Using the passage on French primary school programmes, decide whether each statement below agrees with it. Answer yes or no for each and quote the deciding words.
1. Civics is now classified with geography and history.
2. In Paris, the departmental authorities arrange the daily programme of each individual school.
3. The Paris school council decided in 1889 that more time should go to general subjects.

• _Text segment_
□ □ □
In the adjustment of the programmes regard is had to three specific purposes, namely, the moral, the intellectual, and the physical development of the pupils. The distinction has been recently emphasized by separating morals from civics, and classifying the latter with geography and history—that is, among the intellectual branches. The daily programmes of the schools are developed by the departmental councils with a view to uniformity so far as is possible in all the schools of a department. In the case of Paris and other large cities, it is now customary for the departmental authorities to determine simply the proportion of time to be assigned to each subject, leaving the arrangement of the daily programme to the directors of the individual schools. In the provinces this freedom would be simply embarrassing, but the time-table arranged by the council of any department is subject to modifications in individual schools with the approval of the primary inspector, who is familiar with all the schools of his district.

It will be seen by a careful examination of the time-tables given below that the study of the native literature and language in the threefold form of reading, grammar, and language lessons occupies a larger proportion of the time than any other branch. The importance of making language and literature the center of the programme was emphasized by the school council of Paris in 1889 when the revision of the programmes was under discussion. The council decided at that time that special branches absorbed too much attention, and that it was therefore desirable to increase the time assigned to general subjects—in particular to instruction in the native language. The influence of the Paris council naturally carries great weight in respect to all such matters.

In order to comprehend the full scope of the French primary school, it is necessary to consider the actual extent to which the principal studies are carried. This is indicated by the programmes and time-tables here presented, namely: (1) The official programme for the higher section of the primary schools; (2) the time-table for the Paris schools; (3) the time-table of a small village school.

OFFICIAL PROGRAMME OF THE HIGHER SECTION OF THE PRIMARY SCHOOLS.

Reading and French language.-Expressive reading; review of French grammar and syntax; elements of etymology; practical exercises in language, oral and original, memorized and written; grammatical and logical analysis of sentences.

Arithmetic.-Percentage with its applications to problems in interest, discount, and partial payments, ratio and proportion, metric system.

Geometry.- Elements of plane geometry and the measurements of solids (for boys, applications to simple problems in surveying, use of the surveyor's level).

History.-Review of French history; extended study of the modern period; brief compendium of general history.

Geography.-Extended study of the geography of France, physical and political geography of Europe; summary of general geography; French colonies.

Civics.-Political, administrative, and judicial organization of France. Science.-Elements of natural science; elements of physics and chemistry. Manual training.—Boys: Construction from drawings (side elevation); work in wood-planing, turning; work in iron-filing, trimming, and finishing objects just from the forge or the furnace. Girls: Sewing, repairing garments, cutting out, knitting, crocheting, and netting; use of the sewing machine.
□ □ □
• _Extracted material_
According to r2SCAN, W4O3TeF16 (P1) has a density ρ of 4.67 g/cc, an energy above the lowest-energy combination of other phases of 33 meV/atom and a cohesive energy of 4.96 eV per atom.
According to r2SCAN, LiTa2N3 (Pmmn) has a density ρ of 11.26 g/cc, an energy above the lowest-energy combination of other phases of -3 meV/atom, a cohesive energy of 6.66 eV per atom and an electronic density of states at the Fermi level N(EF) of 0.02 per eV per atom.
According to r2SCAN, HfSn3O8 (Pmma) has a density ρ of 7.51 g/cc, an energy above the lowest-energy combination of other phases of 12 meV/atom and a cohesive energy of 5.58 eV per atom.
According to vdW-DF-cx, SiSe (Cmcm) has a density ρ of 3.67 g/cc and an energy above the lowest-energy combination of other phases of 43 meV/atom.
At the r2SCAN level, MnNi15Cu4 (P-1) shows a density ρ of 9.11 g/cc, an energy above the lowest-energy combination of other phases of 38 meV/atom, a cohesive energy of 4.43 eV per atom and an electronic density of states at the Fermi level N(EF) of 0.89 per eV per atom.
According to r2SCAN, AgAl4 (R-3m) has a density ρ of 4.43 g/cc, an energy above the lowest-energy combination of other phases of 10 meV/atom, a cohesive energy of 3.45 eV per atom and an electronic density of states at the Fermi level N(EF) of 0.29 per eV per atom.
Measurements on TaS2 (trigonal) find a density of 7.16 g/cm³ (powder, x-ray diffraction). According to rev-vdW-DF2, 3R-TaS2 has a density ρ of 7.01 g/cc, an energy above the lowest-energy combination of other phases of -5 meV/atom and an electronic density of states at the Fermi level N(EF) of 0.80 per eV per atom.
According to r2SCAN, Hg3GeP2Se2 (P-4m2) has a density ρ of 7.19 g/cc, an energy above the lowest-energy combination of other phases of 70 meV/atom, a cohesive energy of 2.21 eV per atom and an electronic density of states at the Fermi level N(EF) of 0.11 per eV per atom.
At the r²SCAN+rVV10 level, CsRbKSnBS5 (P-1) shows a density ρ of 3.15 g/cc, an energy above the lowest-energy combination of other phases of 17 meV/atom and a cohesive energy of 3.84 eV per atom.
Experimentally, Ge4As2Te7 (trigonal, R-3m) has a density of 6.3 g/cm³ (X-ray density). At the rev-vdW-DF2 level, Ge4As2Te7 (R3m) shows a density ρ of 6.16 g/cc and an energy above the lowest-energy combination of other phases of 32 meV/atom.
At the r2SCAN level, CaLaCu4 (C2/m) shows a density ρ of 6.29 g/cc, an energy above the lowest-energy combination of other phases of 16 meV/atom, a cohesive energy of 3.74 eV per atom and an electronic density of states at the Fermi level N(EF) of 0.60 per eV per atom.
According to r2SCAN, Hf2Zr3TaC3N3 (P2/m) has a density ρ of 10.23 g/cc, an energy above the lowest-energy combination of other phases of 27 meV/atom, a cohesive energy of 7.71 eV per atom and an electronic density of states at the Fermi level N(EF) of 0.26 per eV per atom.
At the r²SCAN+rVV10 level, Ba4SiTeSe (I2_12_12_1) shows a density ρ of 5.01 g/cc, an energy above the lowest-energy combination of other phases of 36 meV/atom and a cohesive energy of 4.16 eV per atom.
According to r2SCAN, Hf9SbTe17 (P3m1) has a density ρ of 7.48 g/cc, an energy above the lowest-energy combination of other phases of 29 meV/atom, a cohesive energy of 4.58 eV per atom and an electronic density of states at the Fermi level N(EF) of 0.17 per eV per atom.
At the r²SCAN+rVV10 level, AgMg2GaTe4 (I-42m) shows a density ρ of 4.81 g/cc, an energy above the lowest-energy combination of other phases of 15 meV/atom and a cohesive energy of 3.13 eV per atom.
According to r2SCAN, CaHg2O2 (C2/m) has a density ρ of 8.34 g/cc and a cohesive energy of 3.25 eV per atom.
□ □ □
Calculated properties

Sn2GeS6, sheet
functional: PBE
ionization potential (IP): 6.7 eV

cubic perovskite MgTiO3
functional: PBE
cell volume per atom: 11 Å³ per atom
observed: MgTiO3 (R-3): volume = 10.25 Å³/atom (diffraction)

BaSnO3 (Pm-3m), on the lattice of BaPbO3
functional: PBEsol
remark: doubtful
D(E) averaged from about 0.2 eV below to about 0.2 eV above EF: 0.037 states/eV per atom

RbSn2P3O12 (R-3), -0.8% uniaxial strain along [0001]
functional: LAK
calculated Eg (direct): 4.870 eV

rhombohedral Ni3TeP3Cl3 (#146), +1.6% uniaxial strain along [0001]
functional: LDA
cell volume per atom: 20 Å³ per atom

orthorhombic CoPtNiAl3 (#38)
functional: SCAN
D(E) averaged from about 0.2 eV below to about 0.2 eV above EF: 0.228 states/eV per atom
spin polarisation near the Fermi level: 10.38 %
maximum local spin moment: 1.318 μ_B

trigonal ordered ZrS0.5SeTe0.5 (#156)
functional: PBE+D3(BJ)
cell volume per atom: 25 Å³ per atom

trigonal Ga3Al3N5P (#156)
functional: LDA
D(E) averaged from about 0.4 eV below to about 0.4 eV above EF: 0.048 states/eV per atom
□ □ □
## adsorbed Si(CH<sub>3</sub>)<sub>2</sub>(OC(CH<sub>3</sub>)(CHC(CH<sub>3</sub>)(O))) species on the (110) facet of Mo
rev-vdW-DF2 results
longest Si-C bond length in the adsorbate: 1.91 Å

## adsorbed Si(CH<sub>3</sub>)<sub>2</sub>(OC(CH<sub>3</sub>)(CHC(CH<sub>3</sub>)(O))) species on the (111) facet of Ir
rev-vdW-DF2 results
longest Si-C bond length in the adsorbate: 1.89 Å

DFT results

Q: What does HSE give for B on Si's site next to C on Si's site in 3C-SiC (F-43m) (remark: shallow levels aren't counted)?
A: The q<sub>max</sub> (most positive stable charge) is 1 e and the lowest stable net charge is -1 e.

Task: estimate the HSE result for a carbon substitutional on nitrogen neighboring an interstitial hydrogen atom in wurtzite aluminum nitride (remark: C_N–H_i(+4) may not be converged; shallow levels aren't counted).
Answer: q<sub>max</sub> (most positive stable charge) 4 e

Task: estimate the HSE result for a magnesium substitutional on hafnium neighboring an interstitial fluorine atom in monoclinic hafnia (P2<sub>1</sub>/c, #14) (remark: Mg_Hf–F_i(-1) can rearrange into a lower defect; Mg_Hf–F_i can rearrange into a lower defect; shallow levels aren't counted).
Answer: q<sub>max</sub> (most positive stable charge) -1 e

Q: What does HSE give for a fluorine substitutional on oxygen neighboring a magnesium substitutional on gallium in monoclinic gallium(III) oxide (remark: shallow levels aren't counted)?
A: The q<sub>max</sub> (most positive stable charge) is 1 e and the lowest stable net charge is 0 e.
□ □ □
• _Expected answer_
1. Yes: "separating morals from civics, and classifying the latter with geography and history"
2. No: "leaving the arrangement of the daily programme to the directors of the individual schools"
3. Yes: "it was therefore desirable to increase the time assigned to general subjects"